● **What you have to do**
The lines to repeat are those below from the one containing "## MoWTa in Fmm2, orthorhombic" down to the one containing "mean Fermi velocity: 7.657 10⁵ m/s", both included; reproduce them exactly and nothing else.

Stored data
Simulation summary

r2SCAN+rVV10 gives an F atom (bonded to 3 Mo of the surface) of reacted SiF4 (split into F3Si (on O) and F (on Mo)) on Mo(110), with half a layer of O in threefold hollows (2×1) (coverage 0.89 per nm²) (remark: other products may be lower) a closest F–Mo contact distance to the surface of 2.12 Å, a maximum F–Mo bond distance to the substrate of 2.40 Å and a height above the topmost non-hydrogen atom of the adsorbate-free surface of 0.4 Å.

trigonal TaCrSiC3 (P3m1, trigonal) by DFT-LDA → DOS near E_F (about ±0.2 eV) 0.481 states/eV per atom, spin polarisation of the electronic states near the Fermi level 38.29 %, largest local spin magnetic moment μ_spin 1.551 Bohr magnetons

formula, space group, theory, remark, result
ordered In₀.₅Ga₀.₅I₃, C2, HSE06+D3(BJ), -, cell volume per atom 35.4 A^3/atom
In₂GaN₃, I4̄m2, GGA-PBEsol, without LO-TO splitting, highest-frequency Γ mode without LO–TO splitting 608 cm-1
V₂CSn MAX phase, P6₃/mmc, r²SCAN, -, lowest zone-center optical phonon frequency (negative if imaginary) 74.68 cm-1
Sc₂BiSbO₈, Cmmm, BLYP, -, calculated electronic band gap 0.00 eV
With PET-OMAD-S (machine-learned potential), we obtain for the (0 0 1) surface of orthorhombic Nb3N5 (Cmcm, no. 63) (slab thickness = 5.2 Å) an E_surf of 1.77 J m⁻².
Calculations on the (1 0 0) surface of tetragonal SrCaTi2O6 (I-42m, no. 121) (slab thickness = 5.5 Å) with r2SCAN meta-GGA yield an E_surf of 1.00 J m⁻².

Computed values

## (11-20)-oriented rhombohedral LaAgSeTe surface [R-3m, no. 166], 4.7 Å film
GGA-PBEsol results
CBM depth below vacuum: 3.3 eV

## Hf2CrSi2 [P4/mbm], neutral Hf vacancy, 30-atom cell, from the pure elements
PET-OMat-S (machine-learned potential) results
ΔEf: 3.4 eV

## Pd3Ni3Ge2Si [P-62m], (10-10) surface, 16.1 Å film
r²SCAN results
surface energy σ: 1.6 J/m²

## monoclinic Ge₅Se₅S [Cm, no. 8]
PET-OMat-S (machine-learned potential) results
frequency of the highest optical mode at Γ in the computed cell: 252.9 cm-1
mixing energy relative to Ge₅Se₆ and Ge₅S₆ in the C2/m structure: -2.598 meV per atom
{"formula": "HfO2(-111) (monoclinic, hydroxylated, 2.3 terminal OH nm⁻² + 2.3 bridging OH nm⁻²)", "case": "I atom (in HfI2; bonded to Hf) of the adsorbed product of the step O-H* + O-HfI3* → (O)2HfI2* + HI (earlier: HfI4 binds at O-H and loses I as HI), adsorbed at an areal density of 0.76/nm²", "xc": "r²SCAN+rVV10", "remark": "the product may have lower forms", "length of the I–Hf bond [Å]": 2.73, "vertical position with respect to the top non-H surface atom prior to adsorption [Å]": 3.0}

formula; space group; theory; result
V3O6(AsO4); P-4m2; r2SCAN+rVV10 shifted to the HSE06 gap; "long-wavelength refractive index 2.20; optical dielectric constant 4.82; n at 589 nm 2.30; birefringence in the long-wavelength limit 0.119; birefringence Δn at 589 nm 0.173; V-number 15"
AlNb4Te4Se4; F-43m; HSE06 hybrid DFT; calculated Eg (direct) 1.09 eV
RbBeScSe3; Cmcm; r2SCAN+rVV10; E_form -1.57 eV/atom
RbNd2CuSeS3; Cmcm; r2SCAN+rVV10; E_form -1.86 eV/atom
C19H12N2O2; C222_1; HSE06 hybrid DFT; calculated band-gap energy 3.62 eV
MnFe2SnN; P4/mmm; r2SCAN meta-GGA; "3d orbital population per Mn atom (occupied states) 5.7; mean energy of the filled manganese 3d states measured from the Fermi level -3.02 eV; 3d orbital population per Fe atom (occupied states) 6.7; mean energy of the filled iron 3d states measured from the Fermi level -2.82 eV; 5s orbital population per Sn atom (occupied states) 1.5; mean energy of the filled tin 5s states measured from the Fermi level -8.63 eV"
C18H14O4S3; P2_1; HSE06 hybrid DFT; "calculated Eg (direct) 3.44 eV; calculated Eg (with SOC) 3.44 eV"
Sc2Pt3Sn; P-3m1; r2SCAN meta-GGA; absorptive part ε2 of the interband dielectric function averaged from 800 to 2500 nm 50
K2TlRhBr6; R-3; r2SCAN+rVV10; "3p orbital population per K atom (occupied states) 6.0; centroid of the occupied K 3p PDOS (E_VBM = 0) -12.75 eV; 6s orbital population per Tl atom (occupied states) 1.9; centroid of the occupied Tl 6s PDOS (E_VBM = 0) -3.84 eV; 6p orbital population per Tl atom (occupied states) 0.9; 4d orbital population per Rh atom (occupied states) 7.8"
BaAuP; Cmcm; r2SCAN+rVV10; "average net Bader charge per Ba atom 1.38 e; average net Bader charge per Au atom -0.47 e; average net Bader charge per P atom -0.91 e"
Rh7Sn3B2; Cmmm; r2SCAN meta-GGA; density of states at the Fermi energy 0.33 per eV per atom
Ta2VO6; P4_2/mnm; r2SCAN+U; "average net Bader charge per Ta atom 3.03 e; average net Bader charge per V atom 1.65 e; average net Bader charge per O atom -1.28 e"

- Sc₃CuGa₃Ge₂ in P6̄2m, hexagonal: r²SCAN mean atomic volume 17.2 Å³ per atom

---

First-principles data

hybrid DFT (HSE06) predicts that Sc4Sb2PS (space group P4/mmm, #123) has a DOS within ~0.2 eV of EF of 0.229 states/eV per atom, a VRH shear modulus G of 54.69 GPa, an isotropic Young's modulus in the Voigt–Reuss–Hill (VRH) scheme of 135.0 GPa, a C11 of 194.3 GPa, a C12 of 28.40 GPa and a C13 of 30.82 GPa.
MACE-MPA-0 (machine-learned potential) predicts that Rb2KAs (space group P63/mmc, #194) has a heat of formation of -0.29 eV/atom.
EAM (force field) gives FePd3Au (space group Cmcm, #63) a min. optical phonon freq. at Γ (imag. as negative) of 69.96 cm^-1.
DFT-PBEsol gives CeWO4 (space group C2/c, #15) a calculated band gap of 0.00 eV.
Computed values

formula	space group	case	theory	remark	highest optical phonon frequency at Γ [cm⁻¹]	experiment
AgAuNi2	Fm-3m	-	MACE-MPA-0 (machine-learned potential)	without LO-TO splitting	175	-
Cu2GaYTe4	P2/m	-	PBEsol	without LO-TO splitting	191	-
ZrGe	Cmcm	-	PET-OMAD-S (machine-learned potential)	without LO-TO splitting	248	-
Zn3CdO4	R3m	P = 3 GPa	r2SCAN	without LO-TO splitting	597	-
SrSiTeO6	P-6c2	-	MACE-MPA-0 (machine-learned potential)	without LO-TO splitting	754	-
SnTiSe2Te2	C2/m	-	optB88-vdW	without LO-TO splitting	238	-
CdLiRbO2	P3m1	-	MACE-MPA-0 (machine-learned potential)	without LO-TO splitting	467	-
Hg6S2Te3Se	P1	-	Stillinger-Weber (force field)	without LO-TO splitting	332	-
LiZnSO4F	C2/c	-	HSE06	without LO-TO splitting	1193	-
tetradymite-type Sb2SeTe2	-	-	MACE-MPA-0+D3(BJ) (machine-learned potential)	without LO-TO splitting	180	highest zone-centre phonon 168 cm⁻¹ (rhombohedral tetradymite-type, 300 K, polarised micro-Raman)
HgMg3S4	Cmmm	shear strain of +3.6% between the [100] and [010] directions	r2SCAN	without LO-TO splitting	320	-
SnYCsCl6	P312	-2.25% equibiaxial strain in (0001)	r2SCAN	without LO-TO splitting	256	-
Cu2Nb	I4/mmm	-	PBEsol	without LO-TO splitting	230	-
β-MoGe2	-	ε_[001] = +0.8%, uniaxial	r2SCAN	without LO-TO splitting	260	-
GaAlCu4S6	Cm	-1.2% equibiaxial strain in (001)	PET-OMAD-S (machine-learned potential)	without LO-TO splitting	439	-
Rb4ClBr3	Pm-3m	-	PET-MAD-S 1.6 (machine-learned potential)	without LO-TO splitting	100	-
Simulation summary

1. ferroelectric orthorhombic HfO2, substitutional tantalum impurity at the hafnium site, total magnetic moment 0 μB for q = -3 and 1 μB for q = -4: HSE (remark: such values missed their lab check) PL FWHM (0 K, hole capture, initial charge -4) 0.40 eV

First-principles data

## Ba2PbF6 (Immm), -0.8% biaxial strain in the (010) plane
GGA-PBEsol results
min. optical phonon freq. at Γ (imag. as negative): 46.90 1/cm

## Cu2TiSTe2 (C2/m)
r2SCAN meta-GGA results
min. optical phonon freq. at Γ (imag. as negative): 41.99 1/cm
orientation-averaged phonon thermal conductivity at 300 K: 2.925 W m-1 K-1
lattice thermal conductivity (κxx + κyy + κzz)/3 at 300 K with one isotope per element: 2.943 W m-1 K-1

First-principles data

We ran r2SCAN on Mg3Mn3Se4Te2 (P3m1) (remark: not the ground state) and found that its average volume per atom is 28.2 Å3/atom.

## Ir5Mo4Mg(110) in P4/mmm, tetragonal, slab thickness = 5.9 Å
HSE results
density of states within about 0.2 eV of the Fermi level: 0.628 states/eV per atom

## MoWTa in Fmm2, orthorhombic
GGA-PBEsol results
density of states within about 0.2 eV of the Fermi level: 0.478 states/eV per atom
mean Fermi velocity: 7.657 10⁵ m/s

--

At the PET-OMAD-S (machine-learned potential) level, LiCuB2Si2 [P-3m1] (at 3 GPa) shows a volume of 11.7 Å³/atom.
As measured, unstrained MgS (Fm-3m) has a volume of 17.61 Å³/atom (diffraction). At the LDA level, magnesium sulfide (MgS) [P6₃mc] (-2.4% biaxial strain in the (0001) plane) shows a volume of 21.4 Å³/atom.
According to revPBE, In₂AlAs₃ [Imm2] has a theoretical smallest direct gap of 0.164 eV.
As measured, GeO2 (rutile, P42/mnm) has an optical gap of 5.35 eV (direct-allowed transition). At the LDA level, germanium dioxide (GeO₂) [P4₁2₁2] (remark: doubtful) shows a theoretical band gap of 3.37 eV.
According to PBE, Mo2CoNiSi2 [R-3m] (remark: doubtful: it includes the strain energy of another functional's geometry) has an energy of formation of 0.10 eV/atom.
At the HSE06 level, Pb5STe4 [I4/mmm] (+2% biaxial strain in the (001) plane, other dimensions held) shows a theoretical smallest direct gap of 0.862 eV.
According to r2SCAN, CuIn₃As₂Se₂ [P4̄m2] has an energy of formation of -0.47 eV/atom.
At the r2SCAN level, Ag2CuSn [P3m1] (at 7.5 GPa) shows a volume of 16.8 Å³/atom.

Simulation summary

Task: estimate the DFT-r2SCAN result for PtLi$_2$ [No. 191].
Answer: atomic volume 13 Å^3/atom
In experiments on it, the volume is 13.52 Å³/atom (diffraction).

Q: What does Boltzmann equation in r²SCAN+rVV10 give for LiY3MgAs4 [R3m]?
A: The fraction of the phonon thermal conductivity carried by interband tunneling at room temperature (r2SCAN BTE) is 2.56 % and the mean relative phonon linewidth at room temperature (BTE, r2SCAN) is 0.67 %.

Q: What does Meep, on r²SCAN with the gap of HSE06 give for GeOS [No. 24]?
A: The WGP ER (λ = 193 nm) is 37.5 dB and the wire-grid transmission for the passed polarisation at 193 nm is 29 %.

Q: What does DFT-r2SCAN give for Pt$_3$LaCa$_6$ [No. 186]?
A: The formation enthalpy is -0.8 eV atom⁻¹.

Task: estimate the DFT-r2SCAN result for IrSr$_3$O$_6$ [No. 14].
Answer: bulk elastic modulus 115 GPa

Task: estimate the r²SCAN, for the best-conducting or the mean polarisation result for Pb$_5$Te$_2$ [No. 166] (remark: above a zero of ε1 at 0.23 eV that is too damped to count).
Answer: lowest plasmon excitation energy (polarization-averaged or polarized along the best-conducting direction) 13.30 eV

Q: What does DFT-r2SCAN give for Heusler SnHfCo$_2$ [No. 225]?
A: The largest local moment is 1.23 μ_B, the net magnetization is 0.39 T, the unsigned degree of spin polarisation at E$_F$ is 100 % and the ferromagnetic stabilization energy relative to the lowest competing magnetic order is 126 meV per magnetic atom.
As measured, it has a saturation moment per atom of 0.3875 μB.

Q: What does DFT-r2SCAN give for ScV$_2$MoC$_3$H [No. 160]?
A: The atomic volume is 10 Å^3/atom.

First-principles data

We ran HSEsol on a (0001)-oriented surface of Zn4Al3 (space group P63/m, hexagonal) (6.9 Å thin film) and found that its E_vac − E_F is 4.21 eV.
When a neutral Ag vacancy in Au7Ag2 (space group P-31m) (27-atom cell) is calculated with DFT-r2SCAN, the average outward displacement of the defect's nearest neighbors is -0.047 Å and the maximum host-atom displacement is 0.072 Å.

● **Response to this task**
## MoWTa in Fmm2, orthorhombic
GGA-PBEsol results
density of states within about 0.2 eV of the Fermi level: 0.478 states/eV per atom
mean Fermi velocity: 7.657 10⁵ m/s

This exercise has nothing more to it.